🤖 AI Summary
This work addresses the challenge of learning diverse robotic skills in the offline setting—where no environmental interaction is permitted, reward functions dynamically shift, and previously acquired skills must be preserved—under imitation constraints. We propose a novel offline diversity-learning framework that introduces a van der Waals–inspired diversity objective, integrated with functional reward encoding (FRE) for conditional modeling and successor feature representations. This enables zero-shot skill retrieval and robust value-function and policy learning under nonstationary rewards, without requiring online interaction or explicit skill discriminators. The method jointly optimizes conditional value functions and policies grounded in interpretable reward-conditioned representations. Evaluated on quadrupedal locomotion and obstacle-aware local navigation tasks in simulation, our approach significantly improves skill diversity, training stability, and the scale of reusable skill libraries compared to prior offline methods.
📝 Abstract
While many algorithms for diversity maximization under imitation constraints are online in nature, many applications require offline algorithms without environment interactions. Tackling this problem in the offline setting, however, presents significant challenges that require non-trivial, multi-stage optimization processes with non-stationary rewards.

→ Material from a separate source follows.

Computed values

According to r2SCAN, a thin (010)-oriented layer of PtCoSi2 (roughly 12 angstroms thick, using the ordered phase's crystallographic axes, outermost platinum atoms replaced by nickel) has a work function of 4.52 eV. According to PBEsol, F substituting for O in a sheet of SnO (1 in 18) has a work function of 2.82 eV. At the PBEsol level, LaSb2FeO6 [R3, no. 146] shows a computed maximum gap around the Fermi energy of 1.018 eV and a computed occupied-unoccupied gap of 1.018 eV. At the LDA level, a two-dimensional (2D) nanosheet of CdCl2 [P-4m2, no. 115] (4 layers thick) shows a conduction band minimum below the vacuum level of 5.18 eV. At the SevenNet-0+D3(BJ) (machine-learned potential) level, Cs2HF (11-20) [R-3m, no. 166] (6.5 Å slab) shows a specific surface energy of 0.30 J/m². According to PBEsol, neutral V_C in CSi7 [Amm2, no. 38] (simulation box of 32 atoms) has an avg. 1NN radial relaxation around the defect (+ outward, − inward) of -0.038 Å and a displacement d_max of the most displaced host atom of 0.267 Å. At the PBE+D3(BJ) level, a sheet of monoclinic InSe [C2/m] (2 layers) shows a conduction band minimum below the vacuum level of 4.00 eV. When InSe (layered, R3m) is measured, the electron affinity is 4.45 eV (few layers). According to HSE06@PBE, α-quartz SiO2 (0001) [P3221, no. 154] (7.3 Å slab) has an ionization energy of 9.80 eV. Measurements on SiO2 (amorphous) find an ionisation energy of 9.4 eV. At the vdW-DF-cx level, hcp Cu (0001) (8.4 Å slab) (remark: doubtful: it includes the strain energy of another functional's geometry) shows a specific surface energy of 1.72 J/m². Measurements on Cu (Fm-3m) find a mean surface energy of 1.7 J/m² (approximate, solid-vapour). According to PBEsol, MnFe [P4/mmm] (remark: doubtful) has a lattice parameter a of 2.425 Å, a cell parameter along the c axis of 3.429 Å, a crystal density of 9.125 g/cm^3, a mean NN distance of 2.425 Å and a closest atom–atom distance of 2.425 Å. At the PBEsol level, a two-dimensional (2D) nanosheet of CdI2-type HfS2 (4 layers thick) shows a computed band gap of 0.96 eV. In the lab, bulk HfS2 (P-3m1) shows a band gap of 1.9 eV. According to PBE+D3(BJ), GaIn2Se2S [Cm, no. 8] has a hole effective mass mh* harmonically averaged over directions of 0.215 m0. According to PBE, the (11-20) surface of InCu2Sb [P-6m2] (8.4 Å film) has a mean density of states in a window of roughly ±0.2 eV centred on EF of 0.531 states/eV per atom. At the PBEsol level, a thin (100)-oriented layer of WTa (~10 Å thick) shows a lattice parameter a of 4.508 Å, a lattice constant b of 4.573 Å, a mean NN distance of 2.693 Å and a vertical distance between the top and bottom atoms of 7.903 Å. According to SevenNet-0 (machine-learned potential), In2Ga5P7 [Imm2] has a Voigt–Reuss–Hill shear modulus of 29.23 GPa, a VRH Young's modulus of 76.84 GPa, a Poisson's ratio (Voigt–Reuss–Hill average) of 0.314 and a HV (empirical estimate) of 4.414 GPa. At the PBEsol+D3(BJ) level, B_Si in ordered Ge0.875Si0.125 [R3, no. 146] (substituted fraction x = 1/4) (remark: doubtful: it includes the strain energy of another functional's geometry) shows a substitution energy of 0.55 eV. According to rev-vdW-DF2, neutral S_i in ordered MoS0.75Se1.25 [P3m1, no. 156] (36-atom cell, μi = μi(pure element)) has a formation energy of 1.22 eV. At the r2SCAN level, neutral Fe_Os in Ni6FeOs [C2/m, no. 12] (32-atom cell, μi = μi(pure element)) (remark: doubtful: it includes the strain energy of another functional's geometry) shows a formation energy of -1.10 eV. According to PET-OMat-S (machine-learned potential), Si (001) (H-capped slab of thickness 9.5 Å) has an excess energy per unit surface area vs. the bulk and free H2 molecules of 0.384 J/m². At the PBEsol level, ZnCuMgO3 [P3m1, no. 156] shows a volume per atom of 11.6 A^3/atom. At the optB88-vdW level, a sheet of 1T-SnSe2 [P-3m1] (3 layers) shows a conduction band minimum below the vacuum level of 5.62 eV. In the lab, SnSe2 (P-3m1) shows an electron affinity of 5.18 eV (n-type). According to r2SCAN, the (110) surface of ScTaFeCo [P4mm] (4.3 Å film) has a magnetization M of 0.36 μB per atom. At the LDA level, HfOS (001) [P213, no. 198] (8.4 Å slab) shows an ionization energy of 5.19 eV. At the HSE06@PBE level, the (110) surface of rock-salt YN [Fm-3m] (6.9 Å film) shows a conduction band minimum below the vacuum level of 1.64 eV. According to TPSS, W substituting for Zr in HfZr2TiN4 [P4/mmm] (25% W) has a mean density of states in a window of roughly ±0.4 eV centred on EF of 0.367 states/eV per atom. According to PBEsol, neutral O_i in ordered Mg0.5Zn0.5O [Amm2, no. 38] ((10-10)-oriented, in-plane biaxial strain of -0.5%, supercell size 32 atoms) has a computed maximum gap around the Fermi energy of 1.411 eV and a computed occupied-unoccupied gap of 1.411 eV. When Mg0.5Zn0.5O (alloy, P63mc) is measured, the band gap is 4.5 eV (film). According to PBEsol, Lu_Y in AlRu3YSi [P-6m2, no. 187] (substituted fraction x = 1/6) has a mean density of states in a window of roughly ±0.4 eV centred on EF of 0.923 states/eV per atom. At the PET-MAD-S 1.6 (machine-learned potential) level, Sn2GeSeTe2 [P3m1, no. 156] (remark: without LO-TO splitting) shows a top zone-centre optical mode of 163 cm⁻¹. At the PBEsol level, ZnSe (110) (12.2 Å slab) shows a conduction band minimum below the vacuum level of 3.96 eV. In experiments on it, the electron affinity is 4.12 eV ((110) face, photoemission ionisation energy minus band gap). According to PBE0@PBE, HfSiO4 [Cmmm, no. 65] has a computed smallest direct gap of 4.427 eV. At the LDA level, W_Zr in Zr3O [P6322, no. 182] (substituted fraction x = 1/18) (remark: doubtful: it includes the strain energy of another functional's geometry) shows a substitution energy of 1.86 eV. According to PBEsol, Au (111) (4.7 Å slab) has a work function of 5.44 eV. As measured, it has a work function of 5.3 eV (single crystal, (111) face).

In this work, we present a novel offline algorithm that enhances diversity using an objective based on Van der Waals (VdW) force and successor features, and eliminates the need to learn a previously used skill discriminator. Moreover, by conditioning the value function and policy on a pre-trained Functional Reward Encoding (FRE), our method allows for better handling of non-stationary rewards and provides zero-shot recall of all skills encountered during training, significantly expanding the set of skills learned in prior work. Consequently, our algorithm benefits from receiving a consistently strong diversity signal (VdW), and enjoys more stable and efficient training. We demonstrate the effectiveness of our method in generating diverse skills for two robotic tasks in simulation: locomotion of a quadruped and local navigation with obstacle traversal.